For a totally amateur photog I have quite a bit of gear; which we discover only while packing.

We’re vacationing in Kerala now and I got the head harness for the camera so we can have fun in the ocean and have our hands free at the same time.

MLM aka the offspring wore his swimming glasses today and mounted the camera on top much to Red’s dismay because in the water the brat turns into a much more slippery customer to tackle. To add to that, the added weight of the glasses and the camera kept hampering his foray into deeper waters. Phew!

When Red complained to me about bringing the camera along I told him clearly, ” When in doubt, save the kid first and then the camera.”

Here endeth the lesson.

Trivandrum Mornings…

Here for a spell. My kid wants to see crocodiles. Look into reptile retail so we can buy one and take it back home. In the meanwhile he had his first lobster…literally willing it to come flying out the kitchen doors. And then later wanted me to turn the crustacean over so he could see the shell and make sure it was what it was supposed to be.

I woke up to a dark room because the hotel drapes are dark and thick. Two blissfully sleeping brats by my side.

Stepped outside to Christmas carols somewhere in the distance. Some busboys running around here and there but overall the place is calm. You get to hear birds chirping, no one yelling at their kids to get out to bed but then again there’s always Church where quite a lot of people are to be found this time on a Sunday morning.

Trivandrum after 14 years…I’ve come to discover you again.

Here’s to day one!

In The Dance Of Life…

I often suffer from tip-of-the-tongue phenomenon. My husband would disagree entirely given how often he gets a pained look on his face when I keep gabbing away or how quickly he reminds me that it’s really late and I should be FAST ASLEEP already!

There are occasions when a particular concept floats into my head but doesn’t make it down to my tongue. This morning, one of those nebulous concepts got cleared up…PITSTOP!

Mornings at my home are really a race, bar none! Usually Red and I work in a relay but often we tag-team just to get MLM out the door. And our precision is quite fine. In the 6 years the child has been going to school, he’s missed the bus only thrice. That’s practically a spotless track record! Pun totally intended.

Today Red got him dressed while I buttoned him up and got lotion on the spots Red missed. I got one sock on while Red did the other and then swapped me for one of MLM’s legs while I did up the shoe. Then I bundled him in his jacket (Red’s jacket which he’s usurped) while Red got his book bag packed. And we were out the door, near the bus stop before you could stop to ponder on life before having kids!
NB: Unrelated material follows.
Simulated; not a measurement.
{"material": "Fd-3m La₂Hf₂O₇(110) on P-3m1 SrMg₂As₂(0001)", "family": "junctions of semiconductors and insulators", "design": {"substrate": "SrMg2As2", "film": "La2Hf2O7", "fit": 1}, "method": "One abrupt interface between two stoichiometric slabs in vacuum, at 0 K, with the film strained to the substrate. Indices are on the axes of each space group's standard setting. Each crystal was relaxed beforehand in r²SCAN+rVV10 in VASP. The learned potential PET-MAD ranked its faces and endings, and with D3 chose the arrangement, and but for magnetic metals and some other magnets set the film's thinning and inner displacements and each slab's far face, which DFT holds as they are. r²SCAN+rVV10 in our DFT code (PAW, 480 eV, dipole correction) relaxed up to 6 Å on each side of the interface, and the same atoms of each slab alone, for up to three pairs of endings. The values are those of the pair with the highest work of separation less the cost of its two cuts, which is the potential's less what the bare slabs gain in DFT. Band edges are those of the unstrained bulk crystals in HSE06, plus any spin–orbit shift from r²SCAN in VASP, lined up by the atoms' potentials in each slab's middle, and followed to the interface along any field there.", "check_against_measurements": {"summary": "The valence offsets were compared with published measurements on 103 pairs, whatever face was measured, and the conduction offsets on 40, many of them derived from measured gaps. They were 0.91 and 0.93 eV off (root mean square). Half of the valence offsets were within 0.38 eV, but 19 missed by over 1 eV, and the worst by 3.9 eV. Sorted afterwards, those with a face that is said to be made neutral by a partly filled plane, or with a warning of a field, did no better than predicting no change, and those with a gap of over 6 eV were about 1.2 eV off. The work and the dipole are unchecked. About a fifth of the library was added after this comparison: most of its magnets, ordered alloys and semimetals, every crystal of over 24 atoms, and those with Pr, Nd or a noble gas.", "properties": {"valence offset": {"bar": "missed, with a mean error in a change of 0.92 eV, against a bar of 0.35 and 1.76 for predicting no change", "least_change_taken_as_resolved": "0.95 eV"}, "conduction offset": {"bar": "missed, with a mean error in a change of 0.70 eV, against a bar of 0.35 and 1.42 for predicting no change", "least_change_taken_as_resolved": "0.95 eV"}}}, "known_limit": "Our DFT code often warns that a k-mesh, which is shifted off Γ, lacks the crystal's symmetry. For 107 bulk crystals with that warning, the HSE06 gaps were within 0.1 eV of VASP's. Its effect on the slabs is untested.", "warnings": ["Nothing tests how far the two crystals would react in time, or whether this interface could be grown. Other faces, endings or oxygen contents can give very different values."], "caution": "Some of these results are doubtful; see the notes after them.", "substrate": {"formula": "SrMg2As2", "space_group": "P-3m1", "lattice_lengths_A": [4.402, 4.402, 7.389], "face": "(0001)", "cells_in_the_ending": 1, "outer_planes_before_relaxing": "Mg, As at 0.8 Å, Sr at 2.7 Å", "on_the_relaxed_bare_face": "each element's outermost atom lies at a depth of 0.0 Å for Mg, 0.6 Å for As and 2.6 Å for Sr", "hse06_gap_eV": 1.86, "r2scan_rvv10_gap_without_spin_orbit_coupling_eV": 1.7, "spin_orbit_coupling_included": true, "bare_ionisation_energy_eV": 4.18, "bare_electron_affinity_eV": 2.33}, "film": {"formula": "La2Hf2O7", "space_group": "Fd-3m", "lattice_lengths_A": [10.736, 10.736, 10.736], "face": "(110)", "cells_in_the_ending": 1, "outer_planes_before_relaxing": "O₂, LaHf at 0.3 Å, O₂ at 0.7 Å, La₂Hf₂O₆ at 2.2 Å (the cut goes through a plane of O₄, and leaves it partly filled, with O₂)", "on_the_relaxed_bare_face": "each element's outermost atom lies at a depth of 0.0 Å for O, 0.2 Å for La and 0.3 Å for Hf", "note": "The lattice lengths are the unstrained crystal's, and the bare levels the strained film's.", "hse06_gap_eV": 5.9, "r2scan_rvv10_gap_without_spin_orbit_coupling_eV": 4.76, "spin_orbit_coupling_included": true, "bare_ionisation_energy_eV": 6.74, "bare_electron_affinity_eV": 0.84}, "fit": "2 cells of La₂Hf₂O₇(110) on 10 of SrMg₂As₂(0001), with [1-10] along [1-100], in 167.8 Å² and 370 atoms; the film is strained by +2.5% and +0.4% in the plane and −1.0% along its normal", "values": {"valence_offset_eV": -3.48, "conduction_offset_eV": 0.56, "work_of_separation_J_per_m2": 0.86, "shortest_distance_across_A": 1.99, "interface_dipole_eV": -0.92, "alignment": "straddling (type I), with the lower conduction edge in SrMg₂As₂ and the higher valence edge in SrMg₂As₂"}, "standard_errors": {}, "definitions": {"valence_offset_eV": "The film's valence edge less the substrate's.", "conduction_offset_eV": "The film's conduction edge less the substrate's.", "work_of_separation_J_per_m2": "The energy to part the interface into two relaxed slabs, with the film still strained.", "shortest_distance_across_A": "The shortest distance between an atom of the substrate and one of the film.", "interface_dipole_eV": "How far joining raises the film's levels against the substrate's, from where a common vacuum level puts them."}, "search": ["the learned potential PET-MAD, with D3's dispersion, relaxed 32 placings, and has a work of separation of 0.86 J/m² for this one", "SrMg₂As₂ ends, before relaxing and in one cell of its face, in Mg, As at 0.8 Å, Sr at 2.7 Å", "La₂Hf₂O₇ ends, before relaxing and in one cell of its face, in O₂, LaHf at 0.3 Å, O₂ at 0.7 Å, La₂Hf₂O₆ at 2.2 Å (the cut goes through a plane of O₄, and leaves it partly filled, with O₂)"], "other_endings": [], "bonding": "shortest distance across 1.99 Å (O–Mg, the film's atom first); contacts within 1.17 times their covalent radii and 0.7 Å of both atoms' shortest: O–Mg 3.6 per nm² at 1.99–2.11 Å, Hf–As 1.2 per nm² at 2.94–3.16 Å, La–As 1.2 per nm² at 3.06–3.12 Å", "structure": {"cell_A": [[0.0, 7.624, 0.0], [-22.01, 0.0, 0.0], [0.0, 0.0, 56.0]], "symbols": "Mg As Sr As Mg Mg As Sr As Mg Mg As Sr As Mg Mg As Sr As Mg Mg As Sr As Mg Mg As Sr As Mg Mg As Sr As Mg Mg As Sr As Mg Mg As Sr As Mg Mg As Sr As Mg Mg As Sr As Mg Mg As Sr As Mg Mg As Sr As Mg Mg As Sr As Mg Mg As Sr As Mg Mg As Sr As Mg Mg As Sr As Mg Mg As Sr As Mg Mg As Sr As Mg Mg As Sr As Mg Mg As Sr As Mg Mg As Sr As Mg Mg As Sr As Mg Mg As Sr As Mg Mg As Sr As Mg Mg As Sr As Mg Mg As Sr As Mg Mg As Sr As Mg Mg As Sr As Mg Mg As Sr As Mg O O La Hf O O La La Hf Hf O O O O O O O O O O La La Hf Hf O O O O La La Hf Hf O O O O O O O O O O La La Hf Hf O O O O La La Hf Hf O O O O O O O O O O La La Hf Hf O O O O La La Hf Hf O O O O O O O O O O La La Hf Hf O O O O La La Hf Hf O O O O O O O O La Hf O O O O La Hf O O La La Hf Hf O O O O O O O O O O La La Hf Hf O O O O La La Hf Hf O O O O O O O O O O La La Hf Hf O O O O La La Hf Hf O O O O O O O O O O La La Hf Hf O O O O La La Hf Hf O O O O O O O O O O La La Hf Hf O O O O La La Hf Hf O O O O O O O O La Hf O O", "substrate_atoms": 150, "positions_from_the_learned_potential_A": [[-15.41, 1.27, 7.47], [-17.61, 2.54, 8.06], [-17.61, 0.0, 10.07], [-15.41, 1.27, 11.99], [-17.61, 2.54, 12.8], [-15.41, 1.27, 14.69], [-17.61, 2.54, 15.5], [-17.61, 0.0, 17.44], [-15.41, 1.27, 19.38], [-17.61, 2.54, 20.18], [-15.41, 1.27, 22.08], [-17.61, 2.53, 22.88], [-17.6, 7.61, 24.83], [-15.29, 1.31, 26.91], [-17.55, 2.52, 27.39], [-17.61, 5.09, 7.47], [-19.81, 6.36, 8.06], [-19.81, 3.82, 10.07], [-17.61, 5.08, 11.99], [-19.81, 6.35, 12.8], [-17.61, 5.08, 14.69], [-19.81, 6.35, 15.5], [-19.81, 3.81, 17.44], [-17.61, 5.08, 19.38], [-19.81, 6.35, 20.18], [-17.61, 5.08, 22.08], [-19.81, 6.35, 22.88], [-19.77, 3.8, 24.83], [-17.52, 5.04, 26.73], [-19.54, 6.28, 27.7], [-11.01, 1.27, 7.47], [-13.21, 2.54, 8.06], [-13.2, 0.0, 10.07], [-11.0, 1.27, 11.99], [-13.21, 2.54, 12.8], [-11.0, 1.27, 14.69], [-13.21, 2.54, 15.5], [-13.21, 0.0, 17.44], [-11.0, 1.27, 19.38], [-13.21, 2.54, 20.18], [-11.0, 1.27, 22.08], [-13.2, 2.55, 22.84], [-13.23, 0.09, 24.76], [-10.9, 1.32, 26.71], [-12.93, 2.75, 27.68], [-13.21, 5.09, 7.47], [-15.41, 6.36, 8.06], [-15.41, 3.82, 10.07], [-13.21, 5.08, 11.99], [-15.41, 6.35, 12.8], [-13.21, 5.08, 14.69], [-15.41, 6.35, 15.5], [-15.41, 3.81, 17.44], [-13.21, 5.08, 19.38], [-15.41, 6.35, 20.18], [-13.21, 5.08, 22.08], [-15.42, 6.36, 22.87], [-15.41, 3.74, 24.77], [-13.3, 5.06, 26.4], [-15.35, 6.36, 27.3], [-6.61, 1.27, 7.47], [-8.81, 2.54, 8.06], [-8.8, 0.0, 10.07], [-6.6, 1.27, 11.99], [-8.8, 2.54, 12.8], [-6.6, 1.27, 14.69], [-8.8, 2.54, 15.5], [-8.8, 7.62, 17.44], [-6.6, 1.27, 19.38], [-8.8, 2.54, 20.18], [-6.6, 1.27, 22.08], [-8.79, 2.54, 22.88], [-8.8, 0.03, 24.87], [-6.63, 1.25, 27.07], [-8.61, 2.79, 27.72], [-8.81, 5.09, 7.47], [-11.01, 6.36, 8.06], [-11.0, 3.82, 10.07], [-8.8, 5.08, 11.99], [-11.0, 6.35, 12.8], [-8.8, 5.08, 14.69], [-11.0, 6.35, 15.5], [-11.0, 3.81, 17.44], [-8.8, 5.08, 19.38], [-11.0, 6.35, 20.18], [-8.8, 5.08, 22.08], [-10.99, 6.36, 22.87], [-10.99, 3.81, 24.78], [-8.99, 5.18, 26.88], [-11.44, 6.45, 27.32], [-2.21, 1.27, 7.47], [-4.4, 2.54, 8.06], [-4.4, 0.0, 10.07], [-2.2, 1.27, 11.99], [-4.4, 2.54, 12.8], [-2.2, 1.27, 14.69], [-4.4, 2.54, 15.5], [-4.4, 0.0, 17.44], [-2.2, 1.27, 19.38], [-4.4, 2.54, 20.18], [-2.2, 1.27, 22.08], [-4.42, 2.54, 22.9], [-4.41, 7.57, 24.86], [-2.26, 1.16, 26.66], [-4.38, 2.51, 27.44], [-4.41, 5.09, 7.47], [-6.61, 6.36, 8.06], [-6.6, 3.82, 10.07], [-4.4, 5.08, 11.99], [-6.6, 6.35, 12.8], [-4.4, 5.08, 14.69], [-6.6, 6.35, 15.5], [-6.6, 3.81, 17.44], [-4.4, 5.08, 19.38], [-6.6, 6.35, 20.18], [-4.4, 5.08, 22.08], [-6.6, 6.34, 22.91], [-6.62, 3.8, 24.86], [-4.35, 5.08, 26.91], [-6.62, 6.29, 27.48], [-19.81, 1.27, 7.47], [-0.0, 2.54, 8.06], [-22.01, 0.0, 10.07], [-19.81, 1.27, 11.99], [-22.01, 2.54, 12.8], [-19.81, 1.27, 14.69], [-22.01, 2.54, 15.5], [0.0, 0.0, 17.44], [-19.81, 1.27, 19.38], [-22.01, 2.54, 20.18], [-19.81, 1.27, 22.08], [-0.0, 2.54, 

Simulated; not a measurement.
{"material": "amorphous In₄₁Sn₃₂Zn₂₇ oxide", "family": "amorphous oxide semiconductors", "design": {"base": "In", "second": "Zn", "second_percent": 27, "third": "Sn", "third_percent": 32, "fourth": null, "fourth_percent": 0}, "nominal_atomic_percent": {"In": 16.24, "O": 60.4, "Sn": 12.67, "Zn": 10.69}, "method": "One cell of this glass, which learned potentials quenched from the melt and DFT then relaxed. One cell's values scatter about the glass's. Springs kept the hot anions from pairing. So fast a quench leaves more disorder than a real glass has, and the composition may really crystallise or unmix. VASP then calculated the cells in r²SCAN+rVV10 at one k-point, without spin. A cell counts as relaxed if no force is over 0.15 eV/Å. A learned potential proposes how the ions follow a strain or a field, and directions in which it slides are pinned. That can leave one cell's modulus a fifth too high. The moduli are Voigt's averages, an upper bound. Neighbours are counted within 1.32 times the cation's usual distance to its three nearest anions, and their means are over the cations. The mean bond length averages each kind of bond's median. The formation energy is from the elements' crystals and molecules, whose runs had their own cutoff and k-meshes, with no correction. The electrons' responses are plain r²SCAN's. The spectrum is of independent electrons on a finer mesh, with the empty bands raised by HSE06's shift. Tauc's line is fitted where α is 30,000 to 200,000 per cm, and no gap is given where it ends well below the cells' lowest transitions. The index is at 633 nm, from ε∞ in a finite field, with that spectrum's dispersion.", "check_against_measurements": {"summary": "Against measurements on dense films and bulk glasses of oxides and oxynitrides, this method's mean error, and its root-mean-square error in a change, were: density 1% low and 5% (45 cases); Young's modulus 18% low and 21% (29 cases); index 1% high and 3% (34 cases); dielectric constant κ 3% low and 37% (76 cases); Tauc gap 13% low and 23% (31 cases, and 1 with no value). Over amorphous materials of all sorts, they were 1% high and 2% for 50 bond lengths, and 1% high and 13% for 53 coordination numbers. No formation energy or thermal conductivity was compared.", "properties": {"density": {"bar": "met", "least_change_taken_as_resolved": "12%"}, "Young's modulus": {"bar": "missed, with an error in a change of 21% (23% among films), against a bar of 11% and 64% for predicting no change", "least_change_taken_as_resolved": "26%"}, "refractive index": {"bar": "missed, with an error in a change of 4.1% among films, against a bar of 3.5% and 19% for predicting no change", "least_change_taken_as_resolved": "7%"}, "dielectric constant κ": {"bar": "missed, with an error in a change of 37% (45% among films), against a bar of 15% and 90% for predicting no change", "least_change_taken_as_resolved": "57%"}, "mean bond length": {"bar": "missed, with an error in a change of 2.7% among films, against a bar of 2% and 22% for predicting no change", "least_change_taken_as_resolved": "4%"}, "mean coordination number": {"bar": "missed, with an error in a change of 13% (15% among films), against a bar of 10% and 69% for predicting no change", "least_change_taken_as_resolved": "17%"}}}, "atoms_in_the_cell": {"In": 16, "O": 58, "Sn": 12, "Zn": 10}, "density_g_per_cm3": 6.63, "youngs_modulus_gpa": 121.528, "mean_coordination": 5.368, "mean_bond_length_angstrom": 2.091, "formation_energy_ev_per_atom": -1.729, "bulk_modulus_gpa": 116.001, "shear_modulus_gpa": 45.846, "failures": [], "structure_from_the_learned_potential": {"cubic_cell_side_angstrom": 10.685, "positions_angstrom": {"In": [[5.152, 4.772, 1.375], [3.477, 3.844, 4.307], [6.476, 1.199, 5.14], [5.328, 1.383, 1.284], [5.922, 3.462, 7.138], [9.564, 0.174, 6.102], [8.048, 6.365, 1.856], [0.687, 4.898, 6.698], [2.318, 9.627, 6.738], [8.555, 4.146, 4.58], [0.726, 1.883, 8.72], [5.331, 8.77, 3.171], [3.793, 6.497, 6.547], [4.318, 0.446, 8.899], [8.003, 0.821, 8.932], [6.165, 6.596, 9.07]], "O": [[8.446, 0.827, 4.572], [2.216, 2.221, 4.898], [3.564, 4.104, 0.198], [6.311, 9.77, 4.773], [6.936, 4.545, 3.189], [8.686, 2.128, 10.383], [4.375, 9.907, 7.157], [3.403, 0.991, 0.228], [6.783, 0.471, 7.272], [0.851, 2.95, 10.613], [9.609, 7.484, 0.853], [6.077, 0.513, 10.132], [6.117, 8.663, 8.99], [8.569, 6.87, 8.896], [6.336, 6.243, 0.488], [0.255, 0.417, 4.456], [2.518, 9.703, 4.637], [6.779, 1.215, 2.796], [6.937, 4.62, 8.558], [4.482, 7.437, 4.716], [8.748, 9.582, 9.509], [7.746, 5.767, 5.679], [9.448, 8.841, 3.828], [2.328, 0.732, 7.883], [4.346, 5.429, 3.159], [1.55, 4.015, 2.848], [1.447, 5.915, 10.383], [3.129, 9.099, 9.926], [1.144, 9.331, 1.666], [2.294, 7.639, 7.424], [10.41, 3.561, 5.275], [4.585, 1.957, 5.348], [4.453, 2.586, 8.253], [9.554, 2.69, 2.589], [6.374, 3.198, 0.773], [9.418, 5.798, 3.458], [9.372, 10.612, 1.58], [7.403, 2.955, 5.869], [1.886, 3.477, 7.8], [4.938, 4.74, 5.788], [10.12, 6.696, 6.499], [0.224, 9.484, 6.839], [6.898, 9.293, 1.758], [8.29, 8.951, 6.572], [0.368, 8.069, 9.379], [2.351, 5.285, 5.52], [3.968, 6.019, 8.778], [5.827, 7.143, 6.903], [1.276, 7.319, 3.676], [9.648, 1.438, 7.722], [1.264, 1.442, 2.147], [4.018, 2.715, 2.487], [0.38, 0.348, 10.26], [10.106, 4.714, 8.424], [4.218, 10.609, 2.569], [3.812, 8.081, 1.854], [6.946, 7.299, 3.427], [8.961, 4.898, 0.554]], "Sn": [[10.23, 1.686, 0.907], [10.135, 5.992, 10.068], [0.512, 2.348, 3.858], [3.014, 9.8, 1.117], [8.078, 10.232, 3.086], [10.246, 9.292, 0.222], [2.423, 2.871, 1.234], [6.007, 5.965, 4.56], [0.758, 9.26, 3.694], [6.251, 9.145, 6.925], [2.43, 7.317, 9.395], [9.68, 8.226, 7.83]], "Zn": [[3.424, 0.759, 4.178], [3.103, 6.986, 3.342], [9.011, 7.219, 4.886], [8.503, 5.427, 7.474], [6.889, 9.347, 10.55], [7.734, 3.834, 10.168], [3.274, 4.122, 9.02], [7.629, 2.899, 2.243], [3.06, 2.183, 6.745], [0.571, 5.632, 3.132]]}}, "structure_relaxed_by_dft": {"cubic_cell_side_angstrom": 10.665, "positions_angstrom": {"In": [[5.146, 4.771, 1.378], [3.475, 3.838, 4.302], [6.469, 1.205, 5.117], [5.32, 1.379, 1.277], [5.909, 3.436, 7.129], [9.541, 0.171, 6.093], [8.037, 6.363, 1.856], [0.69, 4.896, 6.692], [2.308, 9.606, 6.727], [8.543, 4.135, 4.563], [0.727, 1.886, 8.704], [5.31, 8.751, 3.159], [3.782, 6.484, 6.533], [4.308, 0.441, 8.879], [7.98, 0.819, 8.916], [6.159, 6.584, 9.05]], "O": [[8.44, 0.839, 4.56], [2.214, 2.216, 4.892], [3.556, 4.11, 0.207], [6.31, 9.753, 4.751], [6.909, 4.537, 3.182], [8.665, 2.125, 10.365], [4.362, 9.878, 7.136], [3.387, 0.999, 0.221], [6.765, 0.479, 7.247], [0.845, 2.959, 10.594], [9.593, 7.469, 0.857], [6.069, 0.507, 10.11], [6.106, 8.647, 8.957], [8.549, 6.846, 8.889], [6.33, 6.243, 0.486], [0.254, 0.416, 4.45], [2.521, 9.68, 4.625], [6.764, 1.219, 2.792], [6.919, 4.607, 8.538], [4.471, 7.435, 4.704], [8.738, 9.559, 9.477], [7.738, 5.752, 5.67], [9.428, 8.825, 3.818], [2.32, 0.728, 7.873], [4.333, 5.422, 3.156], [1.549, 4.005, 2.84], [1.456, 5.89, 10.359], [3.138, 9.091, 9.898], [1.138, 9.319, 1.662], [2.277, 7.611, 7.41], [10.399, 3.566, 5.267], [4.581, 1.963, 5.345], [4.449, 2.57, 8.257], [9.532, 2.693, 2.597], [6.348, 3.193, 0.759], [9.394, 5.788, 3.455], [9.346, 10.595, 1.578], [7.397, 2.954, 5.854], [1.886, 3.476, 7.781], [4.928, 4.729, 5.786], [10.11, 6.681, 6.498], [0.223, 9.458, 6.826], [6.875, 9.27, 1.752], [8.271, 8.923, 6.552], [0.381, 8.058, 9.365], [2.342, 5.284, 5.496], [3.972, 6.012, 8.769], [5.823, 7.121, 6.874], [1.264, 7.309, 3.662], [9.63, 1.434, 7.714], [1.262, 1.434, 2.146], [4.012, 2.699, 2.493], [0.383, 0.351, 10.24], [10.09, 4.692, 8.421], [4.214, 10.583, 2.561], [3.797, 8.055, 1.825], [6.936, 7.293, 3.424], [8.947, 4.877, 0.573]], "Sn": [[10.209, 1.689, 0.907], [10.121, 5.966, 10.062], [0.51, 2.34, 3.857], [3.003, 9.79, 1.108], [8.055, 10.21, 3.086], [10.225, 9.278, 0.219], [2.417, 2.869, 1.234], [5.999, 5.962, 4.565], [0.756, 9.248, 3.688], [6.234, 9.126, 6.894], [2.431, 7.307, 9.382], [9.655, 8.208, 7.825]], "Zn": [[3.424, 0.76, 4.17], [3.085, 6.965, 3.33], [8.99, 7.216, 4.889], [8.486, 5.401, 7.461], [6.876, 9.316, 10.529], [7.719, 3.83, 10.143], [3.275, 4.111, 9.006], [7.613, 2.903, 2.221], [3.052, 2.18, 6.734], [0.568, 5.612, 3.148]]}}, "run_times": ["melt and quench on the learned potential PET-MAD-S 1.6 (with VASP's single points, to correct its pressure), 6 runs (96 to 101 atoms): 2,698 to 7,292 s each on 16 vCPUs (AMD EPYC, Intel Xeon).", "r²SCAN+rVV10 relaxation in VASP, 6 runs (96 to 101 atoms): 718 to 2,511 s each on 16 vCPUs (AMD EPYC, Intel Xeon).", "r²SCAN response to a field in VASP, 4 runs (96 to 101 atoms): 1,849 to 3,486 s each on 16 vCPUs (AMD EPYC, Intel Xeon).", "r²SCAN+rVV10 force constants in VASP, 4 runs (96 to 101 atoms): 1,790 to 2,474 s each on 16 vCPUs (AMD EPYC).", "r²SCAN+rVV10 elastic constants in VASP, 6 runs (96 to 101 atoms): 2,598 to 7,004 s each on 16 vCPUs (AMD EPYC, Intel Xeon).", "HSE06 levels in VASP, 4 runs (96 to 101 atoms): 211 to 450 s each on 16 vCPUs (AMD EPYC, Intel Xeon).", "r²SCAN optical spectrum in VASP, 4 runs (96 to 101 atoms): 1,309 to 1,988 s each on 16 vCPUs (AMD EPYC, Intel Xeon)."]}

It’s an intricate dance…you have to get the steps right. Wake-up, brush, cha-cha-cha. Drink your milk, go bathe, cha-cha-cha. And then of course if things are right you either waltz your way into the school bus or you’re doing a tarantella¬†and just managing to get a toehold on the bus.

I often have the William Tell overture as the background score in my head. And as psychotic as it may seem, it’s the truth! My kid makes me experience life at so many levels that I think in color, sound and taste!

And please excuse me while I cha-cha my way to my daily chores!

Alors on commence!

Loose Lips…

Yesterday while running an errand I got blocked into a narrow lane by an imbecilic cabbie who had parked bang in the middle of the road with no thought for anyone else. Apparently when you have to take a whizz everything comes a poor second.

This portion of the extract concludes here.